April 03, 2022
A sermon preached by Rev. Ginger E. Gaines-Cirelli at Foundry UMC April 3, 2022, the fifth Sunday in Lent. “Roots of Resistance” series.
Text: John 12:1-8
The deepest “root” of resistance is relationship. Sacred resistance begins in relationship with God and is given shape through the example of God’s love for each one of us. It is lived out most fully in our relationship with and for others. Together, with God and other people, we participate in the ongoing work of Christ in the world, resisting evil, injustice, and oppression and seeking to do what is good.
And today, I’m going to do something I rarely do. I’m going to answer the question of the sermon right off the bat. Can good be common? My answer is a resounding “yes.” A follow up question: is identifying and achieving a common good easy? Well… that’s a pretty solid “no.” Because there is so much beautiful diversity in human community. Our cultures, experiences, contexts, and personalities mean that what would be perceived as “good” for some is not at all “good” for others. And discerning any kind of a common good requires skilled communication (honesty and listening), some give and take (aka compromise), and all sorts of other actions that humans often struggle to do well, if at all.
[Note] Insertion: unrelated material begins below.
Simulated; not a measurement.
{"material": "amorphous Ba₀.₇B₀.₃O₁.₁₅ on 4H-SiC", "family": "amorphous insulators on GaN and silicon carbide", "design": {"channel": "4H-SiC", "host": "Ba", "guest": "B", "share": 0.3, "nitrogen": 0}, "what": "one cell of amorphous Ba₀.₇B₀.₃O₁.₁₅", "formula": "Ba33B14O54", "method": "Quenched from the melt with the learned potential PET-MAD, which also gave the vibrations, and relaxed with its cell in r²SCAN (our DFT code). The gap with vibrations is from one snapshot, so its difference from the gap at rest is noisy. A gap is at Γ. It passes over one filled level for every 20 anions, and up to as many empty ones that are spread over fewer than ten atoms. The optical permittivity is from r²SCAN in VASP.", "check_against_measurements": {"summary": "Barriers for holes were compared with 18 photoemission values from three groups, mostly of simple oxides on GaN. A change of insulator within one group's values was 0.63 eV off, against 1.03 eV for predicting no change, but among the metal oxides alone it was hardly better than predicting no change. Barriers for electrons failed the same check (1.6 eV off, no better than no change), and oxynitrides, the interface's own dipole and the other properties are unchecked.", "properties": {"barrier for holes": {"bar": "missed, with an error in a change of 0.63 eV, where 0.5 was allowed and predicting no change gives 1.03", "least_change_taken_as_resolved": "0.65 eV"}}, "failed": {"barrier for electrons": "an error in a change of 1.63 eV, against a bar of 0.50 and 1.60 for predicting no change"}}, "known_limit": "Against 12 measured cases on GaN and SiC, ten of this method's conduction edges were within about 0.8 eV, as often high as low. MgO's was about 3 eV too low, and that of an oxide of Al and Ti 1.5 eV too high. So a change in the barrier for electrons between insulators was no better than predicting none.", "caveats": ["By our own rule, a cell is partly crystallised if its cations' strongest Bragg peak is over half a perfect crystal's. Glassy ones have 0.15 to 0.4 of it, and some lie between.", "The hybrid's gaps of these glasses can miss those of real films by about 2 eV either way. Silica's is 9.9 eV against a measured 8.9 (Afanas'ev and Stesmans, 2000), and MgO's barriers on GaN are 2.3 eV for holes and 0.1 for electrons, against a measured 1.2 and 2.8 (Supardan and colleagues, 2019)."], "quench_ps": 13.8, "partly_crystallised": false, "density_g_cm3": 4.601, "optical_permittivity_zz": 3.049, "gap_ev": {"r2scan": 3.291, "hse06": 4.218, "dielectric_dependent_pbe0": 5.596, "dielectric_dependent_pbe0_with_vibrations": 5.363}, "cations": {"B": {"anions_around": 3.0, "median_bond_angstrom": 1.386}, "Ba": {"anions_around": 5.939, "median_bond_angstrom": 2.712}}, "largest_force_left_ev_angstrom": 0.053, "structure_from_learned_potential": {"lattice_angstrom": [[12.634, 0.0, 0.0], [0.0, 12.634, 0.0], [0.0, 0.0, 12.634]], "sites_fractional": [["B", 0.4632, 0.2096, 0.6895], ["B", 0.8935, 0.5694, 0.6976], ["O", 0.8302, 0.9367, 0.1035], ["Ba", 0.0569, 0.0296, 0.3282], ["Ba", 0.7571, 0.562, 0.4677], ["O", 0.897, 0.459, 0.6626], ["O", 0.8545, 0.3163, 0.9049], ["Ba", 0.7442, 0.5019, 0.9355], ["O", 0.0967, 0.2662, 0.6805], ["O", 0.4329, 0.7671, 0.2016], ["B", 0.4982, 0.8546, 0.1906], ["O", 0.7558, 0.3708, 0.4041], ["O", 0.147, 0.7999, 0.7365], ["Ba", 0.3147, 0.5077, 0.4296], ["Ba", 0.3189, 0.0799, 0.2084], ["B", 0.7235, 0.9821, 0.8607], ["Ba", 0.0681, 0.6963, 0.2829], ["Ba", 0.8697, 0.8366, 0.7153], ["O", 0.292, 0.2926, 0.1474], ["O", 0.4233, 0.8337, 0.8736], ["B", 0.9418, 0.9533, 0.5279], ["O", 0.5848, 0.6965, 0.4493], ["O", 0.6489, 0.0298, 0.9264], ["O", 0.9814, 0.2317, 0.3262], ["O", 0.9381, 0.8695, 0.2445], ["Ba", 0.4325, 0.1109, 0.467], ["O", 0.4077, 0.1926, 0.7809], ["O", 0.8164, 0.0099, 0.2785], ["B", 0.8127, 0.3846, 0.6799], ["O", 0.3806, 0.4296, 0.2446], ["Ba", 0.8038, 0.1531, 0.4288], ["Ba", 0.1807, 0.9717, 0.59], ["O", 0.3732, 0.9082, 0.6091], ["Ba", 0.5903, 0.6214, 0.2183], ["Ba", 0.6608, 0.0619, 0.1445], ["O", 0.6032, 0.85, 0.2219], ["O", 0.834, 0.9376, 0.5416], ["Ba", 0.0155, 0.3337, 0.5068], ["O", 0.2886, 0.6237, 0.9216], ["Ba", 0.5901, 0.8236, 0.9783], ["Ba", 0.5675, 0.3331, 0.3019], ["O", 0.5934, 0.3557, 0.9599], ["O", 0.152, 0.6962, 0.1118], ["O", 0.5453, 0.5115, 0.4612], ["Ba", 0.4022, 0.2811, 0.9659], ["Ba", 0.6192, 0.3347, 0.5627], ["O", 0.4622, 0.9439, 0.1373], ["O", 0.827, 0.2842, 0.6421], ["O", 0.0406, 0.4885, 0.2037], ["Ba", 0.0824, 0.2603, 0.1468], ["Ba", 0.2937, 0.8225, 0.0336], ["Ba", 0.8432, 0.72, 0.1202], ["B", 0.6088, 0.3382, 0.067], ["Ba", 0.0337, 0.3937, 0.8333], ["O", 0.5624, 0.2484, 0.1107], ["O", 0.0499, 0.9588, 0.7712], ["Ba", 0.2622, 0.3611, 0.6855], ["O", 0.7208, 0.4195, 0.7224], ["O", 0.0056, 0.2122, 0.942], ["B", 0.2643, 0.5352, 0.8624], ["O", 0.2665, 0.0014, 0.3872], ["O", 0.1364, 0.0646, 0.1422], ["O", 0.1221, 0.8612, 0.9152], ["O", 0.4237, 0.268, 0.6047], ["O", 0.604, 0.1564, 0.3859], ["O", 0.4304, 0.6382, 0.5457], ["O", 0.9805, 0.0573, 0.5284], ["B", 0.9078, 0.2519, 0.9763], ["Ba", 0.3702, 0.8104, 0.4212], ["Ba", 0.9987, 0.0126, 0.9997], ["Ba", 0.2606, 0.5233, 0.1028], ["O", 0.6744, 0.6588, 0.0425], ["O", 0.8175, 0.031, 0.8377], ["O", 0.1992, 0.5484, 0.7743], ["Ba", 0.6907, 0.2184, 0.8372], ["O", 0.7822, 0.6557, 0.2966], ["O", 0.9226, 0.5423, 0.0625], ["O", 0.5624, 0.1648, 0.6744], ["O", 0.087, 0.4595, 0.0228], ["O", 0.0113, 0.87, 0.5196], ["Ba", 0.7329, 0.8383, 0.385], ["B", 0.8629, 0.9403, 0.2076], ["B", 0.5208, 0.6167, 0.4887], ["Ba", 0.1027, 0.6526, 0.5852], ["O", 0.1597, 0.4637, 0.5353], ["O", 0.8726, 0.2308, 0.0759], ["O", 0.6628, 0.41, 0.1293], ["O", 0.8857, 0.6427, 0.6195], ["O", 0.2134, 0.6869, 0.418], ["O", 0.2963, 0.4354, 0.8925], ["B", 0.1094, 0.8748, 0.8077], ["B", 0.3442, 0.3258, 0.2384], ["O", 0.6971, 0.8862, 0.8136], ["B", 0.0166, 0.499, 0.0975], ["Ba", 0.9588, 0.1365, 0.7278], ["Ba", 0.493, 0.9779, 0.754], ["Ba", 0.8513, 0.3812, 0.2266], ["Ba", 0.0752, 0.6621, 0.9229], ["Ba", 0.349, 0.7275, 0.73], ["O", 0.3652, 0.2566, 0.3201], ["O", 0.9105, 0.59, 0.801]]}, "structure_after_r2scan": {"lattice_angstrom": [[12.66, -0.013, 0.098], [-0.013, 12.65, -0.382], [0.098, -0.382, 12.511]], "sites_fractional": [["B", 0.4841, 0.1977, 0.6855], ["B", 0.8992, 0.5684, 0.6969], ["O", 0.7679, 0.9028, 0.1255], ["Ba", 0.0544, 0.0304, 0.3149], ["Ba", 0.7559, 0.5712, 0.4567], ["O", 0.9073, 0.4534, 0.6842], ["O", 0.8559, 0.3016, 0.9139], ["Ba", 0.7515, 0.5035, 0.9269], ["O", 0.0979, 0.2568, 0.689], ["O", 0.4561, 0.7792, 0.1982], ["B", 0.4813, 0.8843, 0.2213], ["O", 0.7604, 0.3716, 0.4032], ["O", 0.1475, 0.7942, 0.724], ["Ba", 0.3222, 0.4945, 0.4221], ["Ba", 0.3293, 0.0994, 0.2268], ["B", 0.7222, 0.9745, 0.8665], ["Ba", 0.0739, 0.7242, 0.2912], ["Ba", 0.8648, 0.8269, 0.7138], ["O", 0.2946, 0.3058, 0.1395], ["O", 0.4154, 0.847, 0.885], ["B", 0.9426, 0.9459, 0.5079], ["O", 0.5789, 0.6966, 0.4761], ["O", 0.6478, 0.0298, 0.9303], ["O", 0.9856, 0.2302, 0.3196], ["O", 0.9457, 0.8928, 0.185], ["Ba", 0.4581, 0.0767, 0.4692], ["O", 0.4388, 0.1891, 0.785], ["O", 0.8185, 0.002, 0.2854], ["B", 0.8198, 0.3816, 0.6855], ["O", 0.4028, 0.4473, 0.2158], ["Ba", 0.8056, 0.1564, 0.4302], ["Ba", 0.1818, 0.9695, 0.5762], ["O", 0.3801, 0.916, 0.6028], ["Ba", 0.5765, 0.6058, 0.2023], ["Ba", 0.6532, 0.0761, 0.1611], ["O", 0.5182, 0.9195, 0.3211], ["O", 0.8408, 0.918, 0.5377], ["Ba", 0.0191, 0.3203, 0.5133], ["O", 0.2906, 0.6172, 0.9111], ["Ba", 0.5857, 0.8265, 0.995], ["Ba", 0.573, 0.3396, 0.3056], ["O", 0.596, 0.3681, 0.9612], ["O", 0.1592, 0.712, 0.1096], ["O", 0.5488, 0.5086, 0.4708], ["Ba", 0.4062, 0.2925, 0.9629], ["Ba", 0.6243, 0.3381, 0.5664], ["O", 0.4696, 0.9572, 0.1431], ["O", 0.8327, 0.2815, 0.6406], ["O", 0.9816, 0.5407, 0.2048], ["Ba", 0.0958, 0.2487, 0.1394], ["Ba", 0.2809, 0.8602, 0.0432], ["Ba", 0.8448, 0.7039, 0.1287], ["B", 0.6148, 0.3459, 0.0665], ["Ba", 0.0408, 0.3874, 0.8554], ["O", 0.5681, 0.2556, 0.1038], ["O", 0.0442, 0.9507, 0.7586], ["Ba", 0.2673, 0.3463, 0.6768], ["O", 0.7258, 0.4183, 0.7261], ["O", 0.0092, 0.2012, 0.9448], ["B", 0.2567, 0.5278, 0.8538], ["O", 0.2621, 0.0171, 0.3922], ["O", 0.1605, 0.0547, 0.1303], ["O", 0.1201, 0.8661, 0.9042], ["O", 0.4377, 0.2509, 0.6049], ["O", 0.6136, 0.1622, 0.3684], ["O", 0.4229, 0.6278, 0.559], ["O", 0.9741, 0.0524, 0.5216], ["B", 0.9079, 0.2349, 0.9796], ["Ba", 0.3813, 0.7941, 0.4302], ["Ba", 0.9875, 0.0024, 0.0018], ["Ba", 0.2633, 0.5413, 0.0981], ["O", 0.6709, 0.6556, 0.0424], ["O", 0.8209, 0.0162, 0.8474], ["O", 0.1904, 0.5398, 0.7679], ["Ba", 0.6859, 0.2106, 0.8459], ["O", 0.7488, 0.6767, 0.2961], ["O", 0.9387, 0.543, 0.0181], ["O", 0.5814, 0.1507, 0.6615], ["O", 0.0866, 0.4449, 0.0677], ["O", 0.0162, 0.8736, 0.4656], ["Ba", 0.7008, 0.85, 0.3914], ["B", 0.8445, 0.9335, 0.1989], ["B", 0.5183, 0.6118, 0.5057], ["Ba", 0.1115, 0.6274, 0.5841], ["O", 0.1711, 0.4409, 0.5296], ["O", 0.87, 0.2034, 0.0755], ["O", 0.6741, 0.4132, 0.1328], ["O", 0.8971, 0.6209, 0.605], ["O", 0.2157, 0.6696, 0.4122], ["O", 0.2775, 0.4276, 0.8865], ["B", 0.1064, 0.8723, 0.7951], ["B", 0.3543, 0.3482, 0.2229], ["O", 0.6918, 0.8785, 0.8158], ["B", 0.0033, 0.5111, 0.0988], ["Ba", 0.9541, 0.129, 0.7287], ["Ba", 0.4972, 0.9743, 0.7629], ["Ba", 0.859, 0.3658, 0.2256], ["Ba", 0.0791, 0.6707, 0.9194], ["Ba", 0.3458, 0.7287, 0.7407], ["O", 0.3665, 0.295, 0.3145], ["O", 0.9063, 0.6166, 0.7954]]}, "run_times": ["r²SCAN and HSE06 on the channel's crystal in our DFT code (8 atoms): 8 s on 16 vCPUs (Intel Xeon).", "melt, quench and vibrations of the glass with PET-MAD, 6 runs (101 atoms): 914 to 1,956 s each on 4 vCPUs (AMD EPYC, Intel Xeon).", "r²SCAN relaxation of the glass in our DFT code, 6 runs (101 atoms): 551 to 1,514 s each on 16 vCPUs (Intel Xeon).", "levels of the glass in our DFT code, once with HSE06 and twice with dielectric-dependent PBE0, 6 runs (101 atoms): 337 to 526 s each on 16 vCPUs (Intel Xeon).", "melt and quench of the insulator on the channel with PET-MAD, 10 runs (266 atoms): 547 to 7,737 s each on 16 vCPUs (AMD EPYC, Intel Xeon).", "r²SCAN relaxation of the stack in our DFT code, 10 runs (362 atoms): 236 to 728 s each on 16 vCPUs (Intel Xeon)."]}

There are, thank God, teachings and stories in scripture that provide guidance for sharing life together that is good for everyone. One basic requirement to achieving a common good is that those involved care about their neighbors and believe that life is about more than just satisfying their own needs and desires. From a Judeo-Christian faith perspective, we are given eyes to see that there really is no “us and them.” There is only “we.” The life together we’re called to isn’t an exclusive, separatist club. As the church, we are with one another in all our diversity and with those all around us in our local community and world. Christians and siblings of other faiths (and none) are “in this thing together.” God’s creative, mending, saving love is present in and extended to the whole world. And within that larger frame we who seek to follow Jesus will, like Jesus, give particular attention and care to those in the human family who are struggling or experiencing pain or injustice.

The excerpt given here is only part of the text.